Fatigue life evaluation method of metallic components under random loads based on a new strain-life curve

Abstract

The fatigue life prediction methods of constant-amplitude load have been widely studied. However, a simple and mature random loads fatigue model is more worth exploring. In this paper, the battery box brackets were taken as the study case, the road simulation technology and statistical method are adopted to analyze the prediction accuracy of random loads which is based on ε-N curve and damage accumulation law, a fatigue damage calculation procedure of random loads was established. Firstly, both the road simulation and constant-amplitude experiments of bracket were conducted respectively on the hydraulic servo rig.
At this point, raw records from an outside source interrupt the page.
Q: What does PBEsol give for trigonal Ga$_2$Ni$_2$LaMg [P-3m1, no. 164]?
A: The phonon-limited resistivity at 300 K is 30.7 μΩ cm.

Q: What does PBEsol give for tetragonal Cu$_5$RhPt$_2$ [I4/mmm, no. 139]?
A: The phonon-limited resistivity at 300 K is 10.5 μΩ cm.

Task: estimate the r2SCAN result for orthorhombic W$_3$Ta$_2$Nb [Amm2, no. 38].
Answer: phonon-limited resistivity at 300 K 8.6 μΩ cm

Task: estimate the r2SCAN result for cubic PdCa$_3$Ba [Pm-3m, no. 221].
Answer: phonon-limited resistivity at 300 K 44.4 μΩ cm

Task: estimate the PBEsol result for WC-type niobium(III) nitride (remark: doubtful).
Answer: phonon-limited resistivity at 300 K 30.6 μΩ cm
In experiments on NbN (phase not stated), the resistivity is 78 μΩ cm.

Q: What does PBEsol give for La3MgN [P4/mmm] (on the lattice of La3ZnN)?
A: The phonon-limited resistivity at 300 K is 31.0 μΩ cm.

Q: What does r2SCAN give for hexagonal NbSiC$_2$ [P6$_3$mc, no. 186]?
A: The phonon-limited resistivity at 300 K is 49.9 μΩ cm.

Q: What does PBEsol give for monoclinic Sn$_2$Ag [C2/m, no. 12]?
A: The phonon-limited resistivity at 300 K is 18.6 μΩ cm.

Task: estimate the r2SCAN result for PtIrNi2Al4 [Pmm2].
Answer: phonon-limited resistivity at 300 K 11.5 μΩ cm

Q: What does PBEsol give for orthorhombic W$_3$Ta$_2$C$_5$ [Amm2, no. 38]?
A: The phonon-limited resistivity at 300 K is 27.3 μΩ cm.

Q: What does PBEsol give for cubic La$_3$CSn [Pm-3m, no. 221]?
A: The phonon-limited resistivity at 300 K is 119.4 μΩ cm.

Task: estimate the PBEsol result for Si3C [Pmn21] (-1.5% biaxial strain in the (100) plane, other dimensions held) (remark: doubtful).
Answer: phonon-limited resistivity at 300 K 95.2 μΩ cm

Q: What does r2SCAN give for hexagonal WMoC$_2$ [P6$_3$/mmc, no. 194]?
A: The phonon-limited resistivity at 300 K is 40.9 μΩ cm.

Task: estimate the PBEsol result for rhombohedral Cu$_2$CaSi [R-3m, no. 166].
Answer: phonon-limited resistivity at 300 K 14.8 μΩ cm

Task: estimate the PBEsol result for hexagonal NiRu$_5$ [P-6m2, no. 187] (keeping the Ru$_5$Pt lattice).
Answer: phonon-limited resistivity at 300 K 12.8 μΩ cm

Task: estimate the PBEsol result for Y2LaInO [P4/mmm] (on the lattice of Y2ScInO).
Answer: phonon-limited resistivity at 300 K 22.0 μΩ cm

Task: estimate the PBEsol result for orthorhombic Al$_2$GaRuSc$_3$Ge$_2$ [Amm2, no. 38] (remark: doubtful).
Answer: phonon-limited resistivity at 300 K 46.1 μΩ cm

Q: What does PBEsol give for rhombohedral NbTaC$_2$ [R3m, no. 160] (remark: doubtful)?
A: The phonon-limited resistivity at 300 K is 34.6 μΩ cm.

Q: What does r2SCAN give for cubic TiW$_3$ [Fm-3m, no. 225]?
A: The phonon-limited resistivity at 300 K is 7.6 μΩ cm.

Q: What does r2SCAN give for TiMoRu3Ni3 [P4mm]?
A: The phonon-limited resistivity at 300 K is 24.3 μΩ cm.

Q: What does r2SCAN give for monoclinic MoTi$_2$GeSi$_5$ [C2, no. 5]?
A: The phonon-limited resistivity at 300 K is 18.0 μΩ cm.

Task: estimate the PBEsol result for tetragonal Al$_4$CuRh$_3$ [P4/mmm, no. 123].
Answer: phonon-limited resistivity at 300 K 6.2 μΩ cm

Task: estimate the PBEsol result for rhombohedral Ga$_2$NAs [R3m, no. 160] (external pressure of 3 GPa).
Answer: phonon-limited resistivity at 300 K 44.5 μΩ cm

Q: What does r2SCAN give for trigonal Al$_2$Nb$_3$Ti$_3$C$_4$ [P-3m1, no. 164]?
A: The phonon-limited resistivity at 300 K is 39.4 μΩ cm.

Simulation summary

HSE06 gives Al2SiO5 (Cmcm) a magnetic moment of 0.00 μB per atom. r²SCAN+rVV10 predicts that MgCN2 (Pnnm) has a magnetic moment of 0.00 μB per atom. r²SCAN gives Li2FeCuAs2 (R3m) a magnetic moment of 0.00 μB per atom. r²SCAN predicts that ZrWN2 (C2/m) has a magnetic moment of 0.00 μB per atom. r²SCAN gives Ni2C (P-3m1) (remark: the magnetic order is undecided) a magnetic moment of 0.49 μB per atom. HSE06+D3 gives Al2O2(CO3) (P-1) a magnetic moment of 0.00 μB per atom. r²SCAN gives CoVWN4 (P4_122) a magnetic moment of 0.29 μB per atom. r²SCAN+rVV10 predicts that CuMgCrTe3 (P3m1) (remark: the magnetic order is undecided) has a magnetic moment of 0.51 μB per atom. r²SCAN predicts that Mn2B (Cmcm) has a magnetic moment of 0.00 μB per atom. r²SCAN predicts that W7Ge3 (P-3m1) has a magnetic moment of 0.00 μB per atom. r²SCAN predicts that LiMn2Ga (Fm-3m) has a magnetic moment of 0.00 μB per atom. r²SCAN gives LaYGa2O6 (I41) a magnetic moment of 0.00 μB per atom. r²SCAN predicts that SrRu2S5 (Cmc2_1) has a magnetic moment of 0.00 μB per atom. r²SCAN predicts that Y2Cr3Sn5 (Ibam) has a magnetic moment of 0.00 μB per atom. r²SCAN gives Ba3SrO3 (R3m) a magnetic moment of 0.00 μB per atom. r²SCAN+rVV10 predicts that ordered CdTe0.5Se0.5 (I-42d) has a magnetic moment of 0.00 μB per atom. r²SCAN+rVV10 predicts that PO2 (P2_1/m) has a magnetic moment of 0.00 μB per atom. r²SCAN+rVV10 predicts that MgTaSbO6 (Pna2_1) has a magnetic moment of 0.00 μB per atom. r²SCAN+U predicts that YNiCoO4 (P-1) has a magnetic moment of 0.00 μB per atom. r²SCAN predicts that Re3Tc5OsGe (Pm) has a magnetic moment of 0.00 μB per atom. r²SCAN+rVV10 predicts that MgGa2SiAs4 (I-42m) has a magnetic moment of 0.00 μB per atom. r²SCAN gives ZrWB4 (Cmmm) a magnetic moment of 0.00 μB per atom. r²SCAN+rVV10 gives YMo4N5 (P4/mmm) a magnetic moment of 0.00 μB per atom. r²SCAN+rVV10 gives NiSe4 (I4/mmm) a magnetic moment of 0.00 μB per atom. r²SCAN+U gives AlTi2O4 (Fd-3m) a magnetic moment of 0.00 μB per atom. r²SCAN+rVV10 predicts that Cu2CSe3 (C2) has a magnetic moment of 0.00 μB per atom. r²SCAN gives FeCo5Ga6 (Immm) a magnetic moment of 0.00 μB per atom. r²SCAN predicts that BaCdPF (P4/nmm) has a magnetic moment of 0.00 μB per atom. r²SCAN+rVV10 predicts that TmWO3(PO4) (P-1) (remark: 4f moments left out) has a magnetic moment of 0.00 μB per atom. r²SCAN+rVV10 predicts that Ag2CuAsS4 (I-42m) has a magnetic moment of 0.00 μB per atom. r²SCAN gives Sr2Co2ScN3 (Cmcm) (remark: the magnetic order is undecided) a magnetic moment of 0.00 μB per atom. r²SCAN gives CoNi2Ge2 (Pnma) a magnetic moment of 0.00 μB per atom.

Rb<sub>3</sub>AsSe<sub>4</sub> (I-43m, cubic) by BEEF-vdW => lowest optical phonon at the zone centre (negative if imaginary) 38.71 cm⁻¹
PdNiSi<sub>2</sub> (Pmn2<sub>1</sub>, orthorhombic) by DFT-PBEsol => lowest optical phonon at the zone centre (negative if imaginary) 109.5 cm⁻¹, electron-phonon coupling constant λ 0.292, electrons' mean free path at 300 K 10.62 nm
stannite-type Cu<sub>2</sub>ZnGeTe<sub>4</sub> by DFT-r2SCAN => lowest optical phonon at the zone centre (negative if imaginary) 55.31 cm⁻¹, mean lattice thermal conductivity at 300 K 10.14 W/(m K), lattice thermal conductivity across the c axis at 300 K 10.67 W/(m K), lattice thermal conductivity along the c axis at 300 K 9.067 W/(m K), mean lattice thermal conductivity at 300 K with a single isotope of each element 10.41 W/(m K) [experimental value: thermal conductivity 3.8 W/(m K) (295 K, less the electrons' part, room-temperature lattice conductivity)]
ordered Ba<sub>0.5</sub>Ca<sub>0.5</sub>AgAs (P-3m1, trigonal), under biaxial strain of +2% in the (11-20) plane, other dimensions fixed by PET-MAD-S 1.6 (machine-learned potential) => lowest optical phonon at the zone centre (negative if imaginary) 57.00 cm⁻¹
ordered Ta<sub>0.5</sub>Nb<sub>0.5</sub>Pt (C2/m, monoclinic), (001) in-plane biaxial strain of +1.6% by DFT-PBEsol => lowest optical phonon at the zone centre (negative if imaginary) 69.45 cm⁻¹
Ag<sub>3</sub>TaS<sub>3</sub>Se (R3m, rhombohedral) by PET-OMat-S (machine-learned potential) => lowest optical phonon at the zone centre (negative if imaginary) 42.20 cm⁻¹, mean lattice thermal conductivity at 300 K 2.140 W/(m K), lattice thermal conductivity across the c axis at 300 K 2.073 W/(m K), lattice thermal conductivity along the c axis at 300 K 2.274 W/(m K), mean lattice thermal conductivity at 300 K with a single isotope of each element 2.146 W/(m K)
TiBiS<sub>2</sub> (P-6m2, hexagonal) by PET-OMat-S (machine-learned potential) => lowest optical phonon at the zone centre (negative if imaginary) 45.08 cm⁻¹
fluorite calcium difluoride, (110) in-plane biaxial strain of +2% by DFT-PBEsol => lowest optical phonon at the zone centre (negative if imaginary) 214.5 cm⁻¹, mean lattice thermal conductivity at 300 K 6.292 W/(m K), mean lattice thermal conductivity at 300 K with a single isotope of each element 6.312 W/(m K) [experimental value: unstrained CaF2 (Fm-3m): thermal conductivity 9.71 W/(m K) (298 K)]
SrSnSe<sub>2</sub> (R-3m, rhombohedral) by DFT-r2SCAN => lowest optical phonon at the zone centre (negative if imaginary) 38.13 cm⁻¹
CdI2-type hafnium(IV) selenide by HSE06+D3(BJ) => lowest optical phonon at the zone centre (negative if imaginary) 111.2 cm⁻¹
Y<sub>2</sub>N (R-3m, rhombohedral), in the In<sub>2</sub>N lattice by DFT-r2SCAN => lowest optical phonon at the zone centre (negative if imaginary) 44.41 cm⁻¹
PbSi8C (R3m) by DFT-PBEsol => lowest optical phonon at the zone centre (negative if imaginary) 33.49 cm⁻¹
TaPt (P4/nmm, tetragonal), (100) in-plane biaxial strain of +1.5% by DFT-r2SCAN => lowest optical phonon at the zone centre (negative if imaginary) 108.3 cm⁻¹
BaZnInSn (R3m, rhombohedral) by PET-OMat-S (machine-learned potential) => lowest optical phonon at the zone centre (negative if imaginary) 53.58 cm⁻¹
Mg4RhAu (P4/mmm) by PET-OMAD-S (machine-learned potential) => lowest optical phonon at the zone centre (negative if imaginary) 50.74 cm⁻¹
ordered In<sub>0.5</sub>Ga<sub>0.25</sub>Al<sub>0.25</sub>Sb<sub>0.75</sub>As<sub>0.25</sub> (P1, triclinic) by PET-MAD-S 1.6 (machine-learned potential) => lowest optical phonon at the zone centre (negative if imaginary) 51.70 cm⁻¹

With r2SCAN+rVV10, we obtain for GeCl$_2$ (germanium(II) chloride) (Pnma, No. 62) a volumetric mass density of 3.16 g cm⁻³, an energy relative to the most stable decomposition products of 36 meV/atom and a cohesive energy per atom of 3.15 eV per atom.
Calculations on SrPd$_2$Be$_2$ (I4/mmm, No. 139) (wavelength: 633, thickness: 10) with PBEsol, for the best-conducting or the mean polarisation yield a lowest plasmon energy (best-conducting or mean polarization) of 6.70 eV.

Calculations on HgCd4Se5 (R3m) with MGGAC yield a harmonic average of the effective mass of holes over crystal directions of 0.331 m₀.

Calculations on PdRb2Cl3I (Amm2) with DFT (r2SCAN) (remark: doubtful) yield a harmonic average of the effective mass of holes over crystal directions of 2.009 m₀.

With DFT (r2SCAN), we obtain for PbGeSn4S4TeSe (Cm) a harmonic average of the effective mass of holes over crystal directions of 0.281 m₀.

Calculations on GaPt2Ti2Sb (I-42d) with rev-vdW-DF2 yield a harmonic average of the effective mass of holes over crystal directions of 0.851 m₀.

Calculations on RhIrSr6C6P4N2 (Pm) with rev-vdW-DF2 (remark: doubtful: the gap is so narrow that the bands may be inverted) yield a harmonic average of the effective mass of holes over crystal directions of 0.636 m₀.

With DFT-PBEsol, we obtain for Sn4Ca4SrBa3 (Pm) (remark: doubtful: the gap is so narrow that the bands may be inverted) a harmonic average of the effective mass of holes over crystal directions of 0.411 m₀.

With DFT (LDA), we obtain for Pb2SrTe3 (Immm) a harmonic average of the effective mass of holes over crystal directions of 0.167 m₀.

Calculations on SrSiAs2O8 (C2/m) with DFT (r2SCAN) (remark: doubtful) yield a harmonic average of the effective mass of holes over crystal directions of 1.997 m₀.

{"compound": "amorphous InGaZnO4 with a low mass density of 5.53 g cm⁻³", "system": "In atom (bonded to 6 O; 3.75 Å from the defect) at an O vacancy holding one H (charge +1; as H on metal; the missing O was bonded to 1 In and 2 Zn; nearest metals Zn at 1.5 Å, Zn at 1.6 Å, In at 2.5 Å, Ga at 2.9 Å and Zn at 3.4 Å)", "method": "LAK on r2SCAN geometries", "remark": "such values missed their lab check, which had only other elements; a learned potential made the glass", "¹¹⁵In quadrupolar coupling constant C_Q [MHz]": -170}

Formula & Space group & System & Functional & Result & experiment \\
\hline
KMgSb & P4/nmm & -1.5% biaxial strain in the (110) plane & GGA-PBEsol & calculated lowest direct band-gap energy E$_{dir}$ 1.317 eV & - \\
W4MoCAs4 & P3m1 & - & GGA-PBE & density of electronic states g(E) within roughly 0.2 eV on either side of the Fermi level 0.488 states/eV per atom & - \\
Ge3Sn & P-4m2 & -2.4% uniaxial strain along [110] & GGA-PBE & cell volume per atom 26.6 Å^3/atom & - \\
MgO & Fm-3m & -0.8% biaxial strain in the (111) plane & GGA-PBE & calculated band-gap energy 4.59 eV & unstrained MgO (Fm-3m): band gap 7.7 eV (direct, optical) \\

At the MACE-MPA-0+D3(BJ) (machine-learned potential) level, Al3AsIn3Sb5 (Pmm2, no. 25) shows a lowest optical phonon frequency at Γ (imaginary shown as negative) of 34.94 cm⁻¹.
Computed values

When nickel oxide (NiO) (R3̄m, rhombohedral) (+1.2% biaxial strain in the (11-20) plane) is calculated with GGA-PBEsol, the largest atomic spin magnetic moment is 1.269 Bohr magnetons, the E(ε) − E(0) is 2.172 meV/atom and the direction-averaged in-plane stress σip (positive for tension) is 3.505 GPa. When unstrained NiO (rhombohedral, R-3m) is measured, the ordered moment is 2 μB (for Ni, neutron diffraction).
We ran HSEsol on a two-dimensional crystal of nickel chloride (NiCl₂) and found that its largest atomic spin magnetic moment is 1.598 Bohr magnetons.
We ran HSE on CoCdCr₄O₈ (F4̄3m, cubic) (on the lattice of CoZnCr4O8) and found that its largest atomic spin magnetic moment is 2.903 Bohr magnetons.
We ran GGA-PBE on TiBiSc₂O₆ (R3, rhombohedral) and found that its largest atomic spin magnetic moment is 0.157 Bohr magnetons.
We ran DFT-LDA on VCl₂I₂ (Cmmm, orthorhombic) and found that its largest atomic spin magnetic moment is 1.094 Bohr magnetons.
We ran HSE on BiMn₂SbO₆ (R3, rhombohedral) (spins ferromagnetic) and found that its largest atomic spin magnetic moment is 3.978 Bohr magnetons.
We ran r²SCAN on FeHg3OF6 (P63mc) and found that its largest atomic spin magnetic moment is 4.070 Bohr magnetons.
When DyBi₂O₄I (P4/mmm, tetragonal) is calculated with rSCAN, the largest atomic spin magnetic moment is 4.850 Bohr magnetons.
When CsAgCoF4 (P21/c) is calculated with PBE+U, the largest atomic spin magnetic moment is 2.740 Bohr magnetons.
We ran GGA-PBEsol on La₂RuNiO₆ (P4/mmm, tetragonal) (remark: doubtful) and found that its largest atomic spin magnetic moment is 0.285 Bohr magnetons.
We ran r²SCAN on a sheet of V2S3Se and found that its largest atomic spin magnetic moment is 1.044 Bohr magnetons.
When a two-dimensional crystal of CrGaS₂Cl₂ (on the lattice of CrGaS2Br2) is calculated with PBEsol+U, the largest atomic spin magnetic moment is 3.229 Bohr magnetons.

Simultaneously, the strain loads were collected and the part ε-N curve was constructed. In accordance with the material and part ε-N curve, an improved double-parameter (u and v) Coffin-Manson model was proposed and a fatigue ε-N curve was plotted. Then the damage originated from machining process and geometrical uncertainty was corrected by u and v. Under random load conditions, u and v were calibrated furtherly by random load factor β. Finally, the damage of the brackets was recalculated and the result has a high precision. The double-parameter model coupled with β has strong adaptability to most fatigue uncertainties. A leaf spring experiment was also performed to verify the generality and validity of the model.